A common satellite bus is a good thing, but it does not constitute a viable spacecraft. Like a transit bus that never carries passengers, it serves no useful purpose. The payload has always been the driving element in any satellite or probe, in schedule, budget and trade-offs. And rightfully so IMHO. I believe that's why a common bus hasn't been succesful in the past. Both NASA and the DoD have tried, but the needs of the payload outweigh the needs of the bus.
The Space Ground Link System, SGLS (note to self: submit wikipedia page in copious spare time) is analagous to a common satellite bus protocol at the physical to network layers and provides some commonality of bus structure for DoD satellites. The upper protocol layers vary but the foundation is the same.

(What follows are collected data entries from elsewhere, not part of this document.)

delafossite CuYO2(11-20) (R-3m), film thickness 5.3 Å
functional: revPBE
VBM depth below vacuum: 3.28 eV

HfSnS4 (Imma), (110) surface, 10.2 Å film
functional: DFT (PBE)
VBM depth below vacuum: 6.32 eV

GaAs (gallium arsenide), (110) face, film thickness 10.2 Å
functional: DFT-LDA
VBM depth below vacuum: 4.98 eV
measured: ionisation energy 5.49 eV ((110) face, photothreshold)

layered alpha-lithium aluminate(11-20), film thickness 7.1 Å
functional: HSE06@PBE
VBM depth below vacuum: 7.00 eV

SnPb2S2Se(11-20) (P3m1), film thickness 6.4 Å
functional: HSEsol
VBM depth below vacuum: 4.73 eV

GaTe (gallium telluride), freestanding sheet
functional: DFT (PBE)
VBM depth below vacuum: 5.31 eV

rock-salt barium sulfide(110) (Fm-3m), film thickness 6.8 Å
functional: DFT (PBE)
VBM depth below vacuum: 3.47 eV
measured: BaS (cubic, Fm-3m): ionisation energy 4.9 eV (298 K, photoelectric threshold)

ordered Mg0.25Zn0.75S(100) (Pmn21), film thickness 9.6 Å
functional: HSE06@PBE
VBM depth below vacuum: 6.95 eV

chalcopyrite zinc germanium phosphide(110), film thickness 9.7 Å
functional: hybrid DFT (HSE06)
VBM depth below vacuum: 5.80 eV

ordered W0.5Mo0.5S2, neutral W_Mo in a sheet, cell size N_atoms = 36
functional: DFT (r2SCAN)
VBM depth below vacuum: 6.00 eV

Al2GaAs2P(11-20) (P3m1), film thickness 4.0 Å
functional: HSE06@PBE
VBM depth below vacuum: 6.07 eV

ordered Hf0.5Zr0.5O2(110) (I41/a), film thickness 3.6 Å
functional: RPBE
VBM depth below vacuum: 5.93 eV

Ask anyone who's worked in the essential, but unglamorous world of satellite control. Their biggest problem is upgrading the control network quickly enough to satisfy all the new requirements of the next big launch. New datalink frequencies, stronger encryption, faster throughput rates, etc. All the while, they have to maintain the capability to control and pamper the oldest bird flying and monitor everything in between.

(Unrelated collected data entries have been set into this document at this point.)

Computed values

* Ru2TaTi (Fm-3m, no. 225): MACE-MPA-0 (machine-learned potential) (remark: without LO-TO splitting) highest phonon wavenumber at q = 0 (without LO–TO splitting) 228 1/cm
First-principles data

formula & space group & case & functional & remark & result \\
\hline
stannite CdCu$_2$SiTe$_4$ & - & - & r2SCANh & - & theoretical energy band gap 1.32 eV \\
Cu2ZnSnS4 & I-42m & - & LAK & - & theoretical energy band gap 0.60 eV \\
K$_4$NaCsI$_6$ & C2/m & - & DFT (PBEsol) & - & mean Na–neighbor distance (6 nearest neighbors) 3.368 Å; mean Cs–neighbor distance (6 nearest neighbors) 3.679 Å \\
ordered KAuSe$_{1.5}$S$_{0.5}$ & Amm2 & - & DFT (PBEsol) & - & frequency of the lowest Γ-point optical mode (negative values denote imaginary frequencies) 19.98 1/cm \\
CoYLa & Immm & - & DFT (r2SCAN) & - & frequency of the lowest Γ-point optical mode (negative values denote imaginary frequencies) 54.82 1/cm \\
KNaH4N2 & Pm & - & SCAN+rVV10 & doubtful: the cell isn't fully relaxed & electron effective mass m* 0.44 m_e \\
MoTi$_3$Si$_2$ & Fmm2 & +2% uniaxial strain along [010], other dimensions held & hybrid DFT (HSE06) & - & theoretical energy band gap 0.00 eV \\
L11 PtCu & R-3m & at 9 GPa & DFT (r2SCAN) & without LO-TO splitting & highest Γ-point phonon frequency 263 1/cm \\
WCaO$_4$ & I4$_1$/a & +2% uniaxial strain along [001] & RS-DDH & - & theoretical smallest direct gap 6.753 eV \\
ordered Ba$_{0.5}$Sr$_{0.5}$AlGaO$_4$ & P-3 & +1% biaxial strain in the (0001) plane & DFT (r2SCAN) & - & strain perpendicular to the (0001) plane -0.771 % \\
Li$_6$OTe$_2$ & Fm-3m & - & SevenNet-l3i5 (machine-learned potential) & - & frequency of the lowest Γ-point optical mode (negative values denote imaginary frequencies) 73.72 1/cm \\
Ni$_3$La$_2$Ge & P-6m2 & - & hybrid DFT (HSE06) & doubtful: it includes the strain energy of another functional's geometry & ΔE$_f$ -0.50 eV per atom \\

It's not a bad thing that satellites outlive their design life, but it has to be considered when operating and budgeting for the control network.
Invenio via vel creo
At least by 1990, NASA, DOD and Fairchild/Orbital used to run a system called "Multi Mission Modular Satellite".
So what have they done? For 4 million they built a prototype that will never work in space? Notice that when they were added to some other project the total real project price was $80M - and I'm not so sure that includes launch vehicle (ie the rocket).

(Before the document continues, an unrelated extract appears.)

Computed values

an O dangling bond (backed by one Si) with added H near the interface of SiO2 on Si0.75Ge0.25(110) strained to Si (z = 5.8 Å into amorphous SiO₂, with z = 0 at interface 1) was studied in HSE06 (remark: one site in one model; a lower structure may be missing; this method missed its lab check), where its binding energy (positive if bound) relative to interstitial H 5.2 Å into the amorphous SiO2 (Fermi level at the VBM of Si0.75Ge0.25) equals 3.35 eV, its binding energy (positive if bound) relative to interstitial H 5.2 Å into the amorphous SiO2 (Fermi level at mid-gap of Si0.75Ge0.25) equals 3.35 eV and its binding energy (positive if bound) relative to interstitial H 5.2 Å into the amorphous SiO2 (Fermi level at the CBM of Si0.75Ge0.25) equals 3.35 eV. Within HSE06, an O dangling bond (backed by one Si) with added H near the interface of SiO2 on Si(110) (z = 5.8 Å into amorphous SiO₂, with z = 0 at interface 1) (remark: one site in one model; a lower structure may be missing; this method missed its lab check) is found to have a binding energy (positive if bound) relative to interstitial H 5.2 Å into the amorphous SiO2 (Fermi level at the VBM of Si) of 3.49 eV, a binding energy (positive if bound) relative to interstitial H 5.2 Å into the amorphous SiO2 (Fermi level at mid-gap of Si) of 3.49 eV and a binding energy (positive if bound) relative to interstitial H 5.2 Å into the amorphous SiO2 (Fermi level at the CBM of Si) of 3.49 eV.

Back in the day, the radio receiver (arguably the most critical part of a satellite) was $2 million all by itself. It had to be radiation hardened (cosmic rays) and work flawlessly for 5+ years. If something really went wrong, the receiver would send the pulses that actually re-booted or reset the other on board computers.
Also satellites that have instruments, like the hubble, need to point very precisely at stars - the instruments to do this are very expensive, the controls that orient the satellites are relatively cheap - but you have to buy extra (redundancy).
Imagine this, the Hubble Space Telescope has to point at a spot in space for long time - once for 1 million seconds ( Hubble Site ) During that period of time, the solar arrays, antennas etc. couldn't move because even the ultra smooth stepper motors they use would have shaken the spacecraft enough to blur the image.
That being said, there are 100s, if not 1000s of neat little projects that potentially save NASA money - like using standard Internet protocols to talk to spacecraft (tweak the timeouts a bit) - which would mean ground stations would use pretty much standard router hardware vs. custom stuff. It good to see some of these ideas get the exposure they deserve.
However, most satellites are designed with requirements for the instrumentation. The rest of the satellite is designed around those requirements. Unless you have a very flexible design in your spacecraft bus, the scientific part of the mission might be compromised.
So this lander might work - how many g's on impact? (err... landing). What is the success chance? Do I take my $50million instrument and put it on a $10 million lander that has a 30% chance of success? Or do I build a $20 million lander that has an 80% chance? or a $30 Million that has 95% chance? If I pick wrong, I'm sure that I will not get another $100 million to fly the mission again. Perhaps a lifetime of research goes down the toilet...
TODO: create/find/steal funny sig.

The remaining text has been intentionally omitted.